### [Aim of the task]
Would you output the entries below only from the line containing "r2SCAN+rVV10 run on In4Te3" through the line containing "DFT-r2SCAN run on ErZn2", exactly as they stand and with both ends included?
┄┄┄┄┄┄┄┄┄┄
A surface Si atom (bonded to 4 O; 2.9 Å below the surface's top heavy atom; one of 4 alike) of F-terminated α-cristobalite SiO2(101) (4.9 F/nm²) was studied in r2SCAN on r2SCAN+rVV10 geometries, where its Q_Bader of Si (ground state) equals 3.24 e and its Bader atomic charge q(Si) in the core-hole final state, hole charge counted equals 3.52 e.
Within r2SCAN+rVV10, B-doped wurtzite AlN with B on 16.7% of cation sites ((0001) film at -1% biaxial strain, one quasi-random Al40B8N48 cell) (remark: not checked against measurements) is found to have a static relative permittivity εr normal to c at constant strain of 8.34 and a κ33 (static, fixed strain) of 10.20.
the Cu + Rb system (two neutral atoms in free space) (lowest electronic state found, relative to the separate atoms) was studied in scalar-relativistic r2SCAN (remark: not checked against measurements), where its interaction energy ΔE_int at 2 Å equals 0.380 eV, its interaction energy ΔE_int at 2.2 Å equals -0.672 eV and its interaction energy ΔE_int at 2.4 Å equals -1.240 eV.
Within RPBE on r2SCAN geometries, dissolved Au in CoSi2 (space group Fm-3m) (rich limits set by the pure elements or spontaneous vacancies, ignoring other compounds) (remark: the same calculation in r2SCAN missed its lab check; this route is in doubt) is found to have an equilibrium activation energy for diffusion by the Si vacancy mechanism, relative to its most stable site (Co-rich limit) of 1.78 eV and an equilibrium activation energy for diffusion by the Si vacancy mechanism, relative to its most stable site (Si-rich limit) of 3.84 eV.
AlN with dual cation substitution by Ca (12.5%) and Zr (12.5%) in the layered-hexagonal (h-BN-type) phase, layers held planar (stress-free, one quasi-random Al36Ca6Zr6N48 cell) was studied in HSE06 on r2SCAN+rVV10 geometries (remark: not checked against measurements), where its energy relative to the wurtzite phase equals 165.7 meV per formula unit.
Within transition-state theory on CCSD(T)//PBE0-D3(BJ), the gas-phase reaction BH2(OtBu) → BH + tBuOH (remark: not checked against measurements; the saddle lies below the separated products) is found to have a log10 k∞ (s⁻¹) at 200 °C of -35.5, a log10 k∞ (s⁻¹) at 300 °C of -26.8 and a log10 k∞ (s⁻¹) at 400 °C of -20.7.
Within ωB97M-V//ωB97X-D3(BJ), the reaction SnH2(CO)(g) → SnH2(g) + CO(g) (remark: not checked against measurements) is found to have a bond dissociation energy (BDE) at 0 K of 0.38 eV.
Within r2SCAN meta-GGA, nitrogen incorporated on the oxygen sublattice in hafnon (HfSiO4) (in its lowest form at each charge) (remark: the supercell may bias an open shell's anisotropy; not checked against measurements) is found to have a strain derivative of the formation energy in charge state 0 under tensile biaxial strain in the (001) plane of -44 meV/%, a lowest slope of formation energy vs. tensile strain among defect orientations, uniaxial stress along [100], charge 0 of -44 meV/% and a strain derivative of the defect formation energy for uniaxial stress along [100] (tensile strain positive), charge state 0, maximum over defect orientations of 2 meV/%.
An In atom (neighbours O at 2.08, 2.08, 2.12, 2.15 and 2.33 Å; nearest metal Ga at 3.00 Å; 4.99 Å from the defect) at an O vacancy (charge +1; the missing O was bonded to 1 In and 2 Zn; nearest metals Zn at 1.5 Å, In at 2.0 Å, Zn at 2.6 Å, Zn at 3.3 Å and Zn at 3.4 Å) in amorphous phase of In-Ga-Zn-O with 2:1:3 cation stoichiometry was studied in HSE06 on r2SCAN geometries (remark: a learned potential made the glass; it may ionize in a larger cell; this form is never the stable one in HSE06), where its s-like net spin within the atom's PAW radius equals 0.003 electrons, its np↑ − np↓ within the atomic PAW sphere equals 0.001 electrons and its spin-up minus spin-down d occupation in the atom's PAW sphere equals 0.000 electrons.
Within r2SCAN+rVV10, layered hexagonal (held flat) Al0.67Sc0.33N with Mg on 12.5% of the cation sites and compensating vacancies on 4.17% of the N sites (stress-free, one quasi-random Al26Sc16Mg6N46 cell) (remark: not checked against measurements) is found to have a unit-cell parameter a of 3.478 Å and a c lattice parameter of 4.296 Å.
Within HISS + transition-state theory with a kT/h prefactor, Si dangling bond with two N and one O back bonds near the Si(001)/Si4O5N2 interface (4.1 Å into the amorphous Si4O5N2 from interface 1, total charge 0, reaction: Si-F + H2O → Si-OH + HF) (remark: one path at one site in one model; an end point may not be fully relaxed; not checked against measurements) is found to have a log₁₀ of the forward reaction rate (s⁻¹) including zero-point energy at 125 °C of -8.3 and a log₁₀ of the forward reaction rate (s⁻¹) including zero-point energy at 400 °C of 0.6.
Within transition-state theory on r2SCAN+rVV10, the reaction MoO2Cl2 → MoO2Cl* + Cl* at a full inhibitor layer of trimethoxy(propyl)silane (bound by Si(nPr)(OMe)3 → SiC6H15O3* + ½ H2; 1.9 per nm²) on bare Ru(0001) (1.57 nm² cell, gas at 10 Pa) (remark: not checked against measurements; from a constrained structure, not a true saddle; the adsorbed precursor is ionized, so this holds only at about one per cell; the inhibitors move aside, over an unknown barrier; the rate leaves out the wait in a deeper state, so may be far too fast; the top may be a constrained point on the way into the layer; with estimated vibrations) is found to have a log10 of the site-normalized net reaction rate in s⁻¹ at 250 °C, with competing channels neglected of 3.7, a log10 of the site-normalized net reaction rate in s⁻¹ at 400 °C, with competing channels neglected of 2.8 and a log10 of the site-normalized net reaction rate in s⁻¹ at 550 °C, with competing channels neglected of 2.3.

Calculated properties

Experimentally, GaAs (F-43m) has a static permittivity of 12.9 (zincblende, 300 K). When zinc blende GaAs is calculated with r²SCAN0, the static permittivity is 11.8.
As measured, NbSmO4 (C2/c) has a static permittivity of 18.8 (ceramic, microwave frequency (GHz)). We ran GGA-PBE on M-fergusonite NbSmO₄ and found that its static permittivity is 20.3.
Experiment gives Ga2O3 (C2/m) a static permittivity of 10 (approximate). We ran r²SCAN on beta-Ga₂O₃ and found that its static permittivity is 10.9.
Experimentally, KF (Fm-3m) has a static permittivity of 5.5 (NaCl type, infrared reflectivity oscillator fit). We ran RPBE on rock salt KF and found that its static permittivity is 7.8.
As measured, TbFeO3 (Pnma) has a static permittivity of 20.5 (orthorhombic perovskite, single crystal, along a, 300 K, infrared reflectivity fit). We ran HSEsol on TbFeO3 in Pnma and found that its static permittivity is 24.0.
In experiments on TiNiO3 (R-3), the static permittivity is 18 (ceramic). We ran B3LYP on ilmenite-type TiNiO₃ and found that its static permittivity is 20.4.
When KZnF3 (Pm-3m) is measured, the static permittivity is 8.85. We ran B3LYP on perovskite KZnF3 in Pm-3m and found that its static permittivity is 9.9.
In experiments on TbPO4 (I41/amd), the static permittivity is 8.5 (ceramic, microwave frequency). When TbPO4 in I41/amd is calculated with r²SCAN0, the static permittivity is 7.9.
In the lab, CdS (P63mc) shows a static permittivity of 8.7 (wurtzite, 298 K, clamped). When wurtzite CdS in P63mc is calculated with revPBE+D3, the static permittivity is 9.1.
In the lab, LiNbO3 (R3c) shows a static permittivity of 28 (single crystal, 298 K, component along modulating field). When ferroelectric LiNbO3 in R3c is calculated with HSE06+D3, the static permittivity is 33.6.
In experiments on ZnSe (F-43m), the static permittivity is 9.2 (300 K). When zinc-blende ZnSe in F-43m is calculated with revPBE+D3, the static permittivity is 9.8.
When CdCl2-type NiCl₂ is calculated with PBE+U, the static permittivity is 5.0.
As measured, Bi2S3 (Pnma) has a static permittivity of 100 (single crystal). We ran r²SCAN+D4 on bismuthinite (Bi2S3) in Pnma and found that its static permittivity is 65.6.
As measured, AgBr (Fm-3m) has a static permittivity of 12.4 (bromirite). We ran HSE on rock salt AgBr and found that its static permittivity is 16.1.
In the lab, Ba2ZnSi2O7 (C2/c) shows a static permittivity of 7.5 (ceramic, microwave frequency). We ran GGA-PBE on Ba2ZnSi2O7 in C2/c and found that its static permittivity is 10.4.
In the lab, SrO (Fm-3m) shows a static permittivity of 13. When rock salt SrO is calculated with r²SCAN, the static permittivity is 17.0.
Measurements on Ga2BaSi2O8 (phase not stated) find a static permittivity of 7.6 (ceramic, microwave frequency). When Ga₂BaSi₂O₈ in C2/c is calculated with HSE, the static permittivity is 8.0.
When TiSr2O4 (I4/mmm) is measured, the static permittivity is 37.4 (Ruddlesden-Popper n=1, ceramic, 300 K, dielectric measurement). When layered perovskite TiSr₂O₄ is calculated with r²SCAN, the static permittivity is 59.7.
In experiments on SnBaO3 (Pm-3m), the static permittivity is 18 (cubic perovskite). We ran r²SCANh on cubic perovskite SnBaO₃ and found that its static permittivity is 17.4.
In the lab, NbYSr2O6 (P21/c) shows a static permittivity of 32 (ceramic, microwave frequency). We ran r²SCAN on double perovskite NbYSr₂O₆ and found that its static permittivity is 30.7.
When SnO2 (P42/mnm) is measured, the static permittivity is 14 (cassiterite, natural mineral, dielectric-liquid separation method). We ran HSE on cassiterite (SnO₂) and found that its static permittivity is 11.0.
As measured, SrGeO3 (Pm-3m) has a static permittivity of 100 (perovskite, approximate, powder compact, capacitance at 100 kHz, decompressed high-pressure phase, far-IR reflectivity and capacitance). When SrGeO₃ in Pm3̄m is calculated with HSE06+D3, the static permittivity is 18.4.
In experiments on MgLiPO4 (Pnma), the static permittivity is 6.4 (ceramic, microwave, sintered at 950 C for 2 h). We ran r²SCAN+D4 on MgLiPO₄ in Pnma and found that its static permittivity is 7.0.
As measured, Y2SiO5 (C2/c) has a static permittivity of 11.47 (greatest principal value, infrared generalized ellipsometry). When X2-Y₂SiO₅ in C2/c is calculated with PBE+D3, the static permittivity is 11.7.
When WSrO4 (I41/a) is measured, the static permittivity is 8.6 (powder, microwave permittivity measurement). We ran HSE on tetragonal WSrO₄ and found that its static permittivity is 8.9.
As measured, CaO (Fm-3m) has a static permittivity of 11.8 (ceramic, at 1 MHz). When rock salt CaO is calculated with r²SCAN0, the static permittivity is 12.5.
When ZnCr2O4 in Fd-3m is calculated with PBEsol+U (remark: on the crystal relaxed again in that), the static permittivity is 9.6.
Experiment gives W2Na2O7 (Cmce) a static permittivity of 8.1 (ceramic, microwave frequency). When W₂Na₂O₇ in Cmce is calculated with r²SCAN, the static permittivity is 8.6.
We ran BLYP on kotoite-type Ni₃B₂O₆ and found that its static permittivity is 10.7.
Measurements on PbO (P4/nmm) find a static permittivity of 25.9 (tetragonal, 298 K). We ran r²SCANh on PbO in P4/nmm and found that its static permittivity is 14.1.
Measurements on Nd2CuO4 (I4/mmm) find a static permittivity of 19.3 (single crystal, in the basal plane, 300 K, infrared reflectance). We ran r²SCAN+U, with HSE06's ε∞ on T′-Nd2CuO4 in I4/mmm and found that its static permittivity is 16.4.
Experimentally, Na2MoO4 (Fd-3m) has a static permittivity of 4.1 (α, ceramic, at 13.394 GHz, sintered at 660 °C). We ran r²SCAN+D4 on Na2MoO4 in Fd-3m and found that its static permittivity is 5.8.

Computed values

DFT-r2SCAN run on YGe2 in Cmcm, (110) surface, ending in Ge over Ge and Y finished: mean in-plane tensile surface stress = -0.2 N/m
DFT-r2SCAN run on ZrTa2C in Cmmm, (1 0 0)-oriented surface, ZrTa2C-terminated, with ZrTa2C beneath finished: mean in-plane tensile surface stress = 2.0 N/m
DFT-r2SCAN run on MgNi2Sn2 in Pmmn, (0 1 0)-oriented surface, MgNi2Sn2-terminated, with MgNi2Sn2 beneath finished: mean in-plane tensile surface stress = 1.7 N/m
DFT-r2SCAN run on AgPdF5 in Immm, (110) surface, ending in half a plane of F over F and AgPdF2 finished: mean in-plane tensile surface stress = 1.0 N/m
r2SCAN+rVV10 run on TlCrTe2 in P-3m1, (10-11)-oriented surface, terminated by half a plane of Te, with half a plane of Cr, half a plane of Te and Tl beneath finished: mean in-plane tensile surface stress = 0.6 N/m
DFT-r2SCAN run on NiPd2Zn3 in P4/mmm, (1 0 3)-oriented surface, NiPd2Zn3-terminated, with NiPd2Zn3 beneath finished: mean in-plane tensile surface stress = 2.4 N/m
DFT-r2SCAN run on C15 YFe2 in Fd-3m, (111) surface, ending in half a plane of Fe over Y finished: mean in-plane tensile surface stress = 2.4 N/m
DFT-r2SCAN run on Rb2HgO2 in I4/mmm, (0 0 1)-oriented surface, Rb-terminated, with O beneath finished: mean in-plane tensile surface stress = 0.7 N/m
DFT-r2SCAN run on Nb4N5 in I4/m, (1 0 1)-oriented surface, N-terminated, with Nb beneath finished: mean in-plane tensile surface stress = -1.1 N/m
DFT-r2SCAN run on LaMnN2 in Pmmn, (101) surface, ending in La over MnN (remark: The ionisation energy lies outside the usual range, so it may be wrong) finished: mean in-plane tensile surface stress = 2.6 N/m
DFT-r2SCAN run on Ni8Ge in I4/mmm, (3 0 1)-oriented surface, Ni8Ge-terminated, with Ni8Ge beneath finished: mean in-plane tensile surface stress = 2.5 N/m
r2SCAN+U run on SmVO3 in Pnma, (001) surface, ending in 2 O over O (remark: 4f levels left out) finished: mean in-plane tensile surface stress = 1.0 N/m
DFT-r2SCAN run on BaBi2F8 in C2/m, (1 1 0)-oriented surface, F-terminated, with BiF beneath finished: mean in-plane tensile surface stress = -0.5 N/m
DFT-r2SCAN run on BaAu2 in P6/mmm, (10-11) surface, ending in Au over Ba finished: mean in-plane tensile surface stress = 0.4 N/m
DFT-r2SCAN run on ScRh2Al in Fm-3m, (1 1 0)-oriented surface, ScRh2Al-terminated, with ScRh2Al beneath finished: mean in-plane tensile surface stress = 2.8 N/m
DFT-r2SCAN run on C15 LaPt2, (1 1 1)-oriented surface, terminated by half a plane of Pt, with La beneath finished: mean in-plane tensile surface stress = 2.6 N/m
r2SCAN+rVV10 run on Sr2ZnBiP in P2_1/m, (0 0 1)-oriented surface, Sr-terminated, with Bi beneath finished: mean in-plane tensile surface stress = -0.1 N/m
r2SCAN+rVV10 run on K2NaInSb2 in Cmce, (1 3 0)-oriented surface, K-terminated, with Sb, K, NaIn, Sb, K and Sb beneath finished: mean in-plane tensile surface stress = 0.2 N/m
DFT-r2SCAN run on Sc5SiTe4 in I4/m, (0 0 1)-oriented surface, Sc5SiTe4-terminated, with Sc5SiTe4 beneath finished: mean in-plane tensile surface stress = 1.6 N/m
DFT-r2SCAN run on Ta2NbC3 in Immm, (1 0 3)-oriented surface, Ta2NbC3-terminated, with Ta2NbC3 beneath finished: mean in-plane tensile surface stress = 4.6 N/m
DFT-r2SCAN run on CeNiGa6 in P4/mmm, (1 0 2)-oriented surface, Ga-terminated, with 2 Ga beneath finished: mean in-plane tensile surface stress = 1.2 N/m
DFT-r2SCAN run on Ca2NiN2 in I4/mmm, (0 0 1)-oriented surface, Ca-terminated, with N beneath finished: mean in-plane tensile surface stress = 2.3 N/m
DFT-r2SCAN run on Cu2RuO5 in C2/m, (1 0 -1)-oriented surface, O-terminated, with O beneath finished: mean in-plane tensile surface stress = 0.2 N/m
r2SCAN+rVV10 run on Sc5Bi4Te in I4/m, (3 1 0)-oriented surface, Sc5Bi4Te-terminated, with Sc5Bi4Te beneath finished: mean in-plane tensile surface stress = 1.5 N/m
DFT-r2SCAN run on La2Co2Ga2C in C2/m, (1 0 0)-oriented surface, terminated by Ga (out of CoGa), with Co (out of CoGa) and La beneath finished: mean in-plane tensile surface stress = 1.0 N/m
r2SCAN+rVV10 run on In4Te3 in Pnnm, (1 0 0)-oriented surface, In-terminated, with In and InTe3 beneath finished: mean in-plane tensile surface stress = -0.3 N/m
DFT-r2SCAN run on PbTaS2 in P63/mmc, (10-10) surface, ending in Ta over Pb2S4 finished: mean in-plane tensile surface stress = 0.2 N/m
DFT-r2SCAN run on Bi2NiO6 in P42/mnm, (110) surface, ending in O over 2 O finished: mean in-plane tensile surface stress = 1.3 N/m
DFT-r2SCAN run on half-Heusler TmNiBi, (1 1 0)-oriented surface, TmNiBi-terminated, with TmNiBi beneath (remark: 4f levels left out) finished: mean in-plane tensile surface stress = 1.1 N/m
DFT-r2SCAN run on Y6PdZn5 in Immm, (011) surface, ending in half a plane of Pd over Y finished: mean in-plane tensile surface stress = 0.4 N/m
DFT-r2SCAN run on ErZn2 in Imma, (1 0 1)-oriented surface, terminated by 2 Zn, with Er beneath finished: mean in-plane tensile surface stress = 0.9 N/m
DFT-r2SCAN run on RhAs3 in Im-3, (2 1 1)-oriented surface, terminated by half a plane of Rh, with As beneath finished: mean in-plane tensile surface stress = 0.3 N/m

Computed values

Task: estimate the r2SCAN result for Li2UTi2Se6 (space group C2/m).
Answer: average net Bader charge per Li atom 0.91 e, average net Bader charge per U atom 1.91 e, average net Bader charge per Ti atom 1.64 e and average net Bader charge per Se atom -1.16 e

Task: estimate the r2SCAN+rVV10 result for C4H2BrIN2 (space group Pnma).
Answer: average net Bader charge per C atom 0.54 e, average net Bader charge per H atom 0.13 e, average net Bader charge per N atom -1.26 e, average net Bader charge per I atom 0.17 e and average net Bader charge per Br atom -0.04 e

Task: estimate the r2SCAN+U result for Sr2NpHfO6 (space group C2/m).
Answer: average net Bader charge per Sr atom 1.62 e, average net Bader charge per Np atom 2.47 e, average net Bader charge per Hf atom 2.68 e and average net Bader charge per O atom -1.40 e

Task: estimate the r2SCAN+rVV10 result for C16H14O2S (space group P-1).
Answer: average net Bader charge per C atom 0.02 e, average net Bader charge per H atom 0.06 e, average net Bader charge per O atom -1.25 e and average net Bader charge per S atom 1.39 e

Q: What does r2SCAN give for NaLiH2 (space group R-3m)?
A: The average net Bader charge per Na atom is 0.81 e, the average net Bader charge per Li atom is 0.89 e and the average net Bader charge per H atom is -0.85 e.

Task: estimate the r2SCAN+rVV10 result for La6AsP3S2 (space group C2/m).
Answer: average net Bader charge per La atom 1.67 e, average net Bader charge per As atom -1.71 e, average net Bader charge per P atom -1.80 e and average net Bader charge per S atom -1.46 e

Task: estimate the r2SCAN result for Ca2C2At (space group C2/c).
Answer: average net Bader charge per Ca atom 1.45 e, average net Bader charge per C atom -1.03 e and average net Bader charge per At atom -0.84 e

Q: What does r2SCAN give for MgAg12Al6 (space group R-3)?
A: The average net Bader charge per Mg atom is 1.58 e, the average net Bader charge per Ag atom is -0.57 e and the average net Bader charge per Al atom is 0.87 e.

Task: estimate the r2SCAN result for Mg3Au2Zn7 (space group R-3m).
Answer: average net Bader charge per Mg atom 1.57 e, average net Bader charge per Au atom -1.05 e and average net Bader charge per Zn atom -0.37 e

Task: estimate the r2SCAN result for Nb5Mo4Ru (space group P4/mmm).
Answer: average net Bader charge per Nb atom 0.70 e, average net Bader charge per Mo atom -0.58 e and average net Bader charge per Ru atom -1.20 e

Q: What does r2SCAN give for NiAgSn6 (space group R-3)?
A: The average net Bader charge per Ni atom is -0.60 e, the average net Bader charge per Ag atom is -0.34 e and the average net Bader charge per Sn atom is 0.16 e.

Q: What does r2SCAN+rVV10 give for metaboric acid (HBO2) (space group P21/c)?
A: The average net Bader charge per H atom is 0.67 e, the average net Bader charge per B atom is 2.44 e and the average net Bader charge per O atom is -1.55 e.

Task: estimate the r2SCAN result for Sr2Pt4SnAs3 (space group P-4m2).
Answer: average net Bader charge per Sr atom 1.44 e, average net Bader charge per Pt atom -0.82 e, average net Bader charge per Sn atom 0.62 e and average net Bader charge per As atom -0.07 e

Task: estimate the r2SCAN+rVV10 result for Cs3La3ZrSe8 (space group R-3m).
Answer: average net Bader charge per Cs atom 0.79 e, average net Bader charge per La atom 1.85 e, average net Bader charge per Zr atom 2.09 e and average net Bader charge per Se atom -1.25 e

Task: estimate the r2SCAN result for Hf3V8Mo (space group P3m1).
Answer: average net Bader charge per Hf atom 1.02 e, average net Bader charge per V atom -0.29 e and average net Bader charge per Mo atom -0.73 e

Task: estimate the r2SCAN result for ZrWRh6 (space group P4/mmm).
Answer: average net Bader charge per Zr atom 1.75 e, average net Bader charge per W atom 1.12 e and average net Bader charge per Rh atom -0.48 e

Task: estimate the r2SCAN result for V2InC (space group R-3m).
Answer: average net Bader charge per V atom 1.20 e, average net Bader charge per In atom -0.53 e and average net Bader charge per C atom -1.86 e

Q: What does r2SCAN+U give for GdNi7O12 (space group Im-3)?
A: The average net Bader charge per Gd atom is 2.20 e, the average net Bader charge per Ni atom is 1.47 e and the average net Bader charge per O atom is -1.04 e.

Task: estimate the r2SCAN result for RhSbS (space group P213).
Answer: average net Bader charge per Rh atom -0.09 e, average net Bader charge per Sb atom 0.77 e and average net Bader charge per S atom -0.69 e

Q: What does r2SCAN give for W2CrAl (space group Immm)?
A: The average net Bader charge per W atom is -0.73 e, the average net Bader charge per Cr atom is 0.17 e and the average net Bader charge per Al atom is 1.29 e.

Q: What does r2SCAN give for La3AlSn2 (space group Pnma)?
A: The average net Bader charge per La atom is 1.25 e, the average net Bader charge per Al atom is -0.03 e and the average net Bader charge per Sn atom is -1.86 e.

Task: estimate the r2SCAN result for Ag5Ge (space group Cmmm).
Answer: average net Bader charge per Ag atom 0.00 e and average net Bader charge per Ge atom 0.00 e

Task: estimate the r2SCAN result for LiGaGeO4 (space group R-3).
Answer: average net Bader charge per Li atom 0.90 e, average net Bader charge per Ga atom 1.96 e, average net Bader charge per Ge atom 2.50 e and average net Bader charge per O atom -1.34 e

Q: What does r2SCAN give for BiTcO4F (space group C2/m)?
A: The average net Bader charge per Bi atom is 2.19 e, the average net Bader charge per Tc atom is 2.41 e, the average net Bader charge per O atom is -0.96 e and the average net Bader charge per F atom is -0.75 e.

Task: estimate the r2SCAN+rVV10 result for C6H10INO2 (space group P-1).
Answer: average net Bader charge per C atom 0.47 e, average net Bader charge per H atom 0.10 e, average net Bader charge per O atom -1.20 e, average net Bader charge per N atom -1.31 e and average net Bader charge per I atom -0.05 e

Q: What does r2SCAN give for Li5ScSn6 (space group P2/m)?
A: The average net Bader charge per Li atom is 0.87 e, the average net Bader charge per Sc atom is 1.40 e and the average net Bader charge per Sn atom is -0.96 e.

Task: estimate the r2SCAN result for barium indate (Ba2In2O5) (space group I-42m).
Answer: average net Bader charge per Ba atom 1.55 e, average net Bader charge per In atom 1.83 e and average net Bader charge per O atom -1.35 e

Q: What does r2SCAN give for La3AgSiSe7 (space group P63)?
A: The average net Bader charge per Ag atom is 0.15 e, the average net Bader charge per La atom is 1.88 e, the average net Bader charge per Si atom is 2.24 e and the average net Bader charge per Se atom is -1.15 e.

Task: estimate the r2SCAN result for LaCeNiSe4 (space group P21/m).
Answer: average net Bader charge per La atom 1.84 e, average net Bader charge per Ce atom 1.78 e, average net Bader charge per Ni atom 0.32 e and average net Bader charge per Se atom -0.99 e

Q: What does r2SCAN+rVV10 give for Mn2CrTiTe6 (space group R3)?
A: The average net Bader charge per Mn atom is 0.95 e, the average net Bader charge per Cr atom is 0.98 e, the average net Bader charge per Ti atom is 1.45 e and the average net Bader charge per Te atom is -0.72 e.

Q: What does r2SCAN+rVV10 give for RbYCu2Sb2 (space group P-3m1)?
A: The average net Bader charge per Rb atom is 0.75 e, the average net Bader charge per Y atom is 1.74 e, the average net Bader charge per Cu atom is -0.29 e and the average net Bader charge per Sb atom is -0.95 e.

Q: What does r2SCAN give for NaZnMoO4(OH) (space group Pnma)?
A: The average net Bader charge per Na atom is 0.91 e, the average net Bader charge per Zn atom is 1.41 e, the average net Bader charge per Mo atom is 2.70 e, the average net Bader charge per O atom is -1.13 e and the average net Bader charge per H atom is 0.62 e.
┄┄┄┄┄┄┄┄┄┄
### [Answer section]
r2SCAN+rVV10 run on In4Te3 in Pnnm, (1 0 0)-oriented surface, In-terminated, with In and InTe3 beneath finished: mean in-plane tensile surface stress = -0.3 N/m
DFT-r2SCAN run on PbTaS2 in P63/mmc, (10-10) surface, ending in Ta over Pb2S4 finished: mean in-plane tensile surface stress = 0.2 N/m
DFT-r2SCAN run on Bi2NiO6 in P42/mnm, (110) surface, ending in O over 2 O finished: mean in-plane tensile surface stress = 1.3 N/m
DFT-r2SCAN run on half-Heusler TmNiBi, (1 1 0)-oriented surface, TmNiBi-terminated, with TmNiBi beneath (remark: 4f levels left out) finished: mean in-plane tensile surface stress = 1.1 N/m
DFT-r2SCAN run on Y6PdZn5 in Immm, (011) surface, ending in half a plane of Pd over Y finished: mean in-plane tensile surface stress = 0.4 N/m
DFT-r2SCAN run on ErZn2 in Imma, (1 0 1)-oriented surface, terminated by 2 Zn, with Er beneath finished: mean in-plane tensile surface stress = 0.9 N/m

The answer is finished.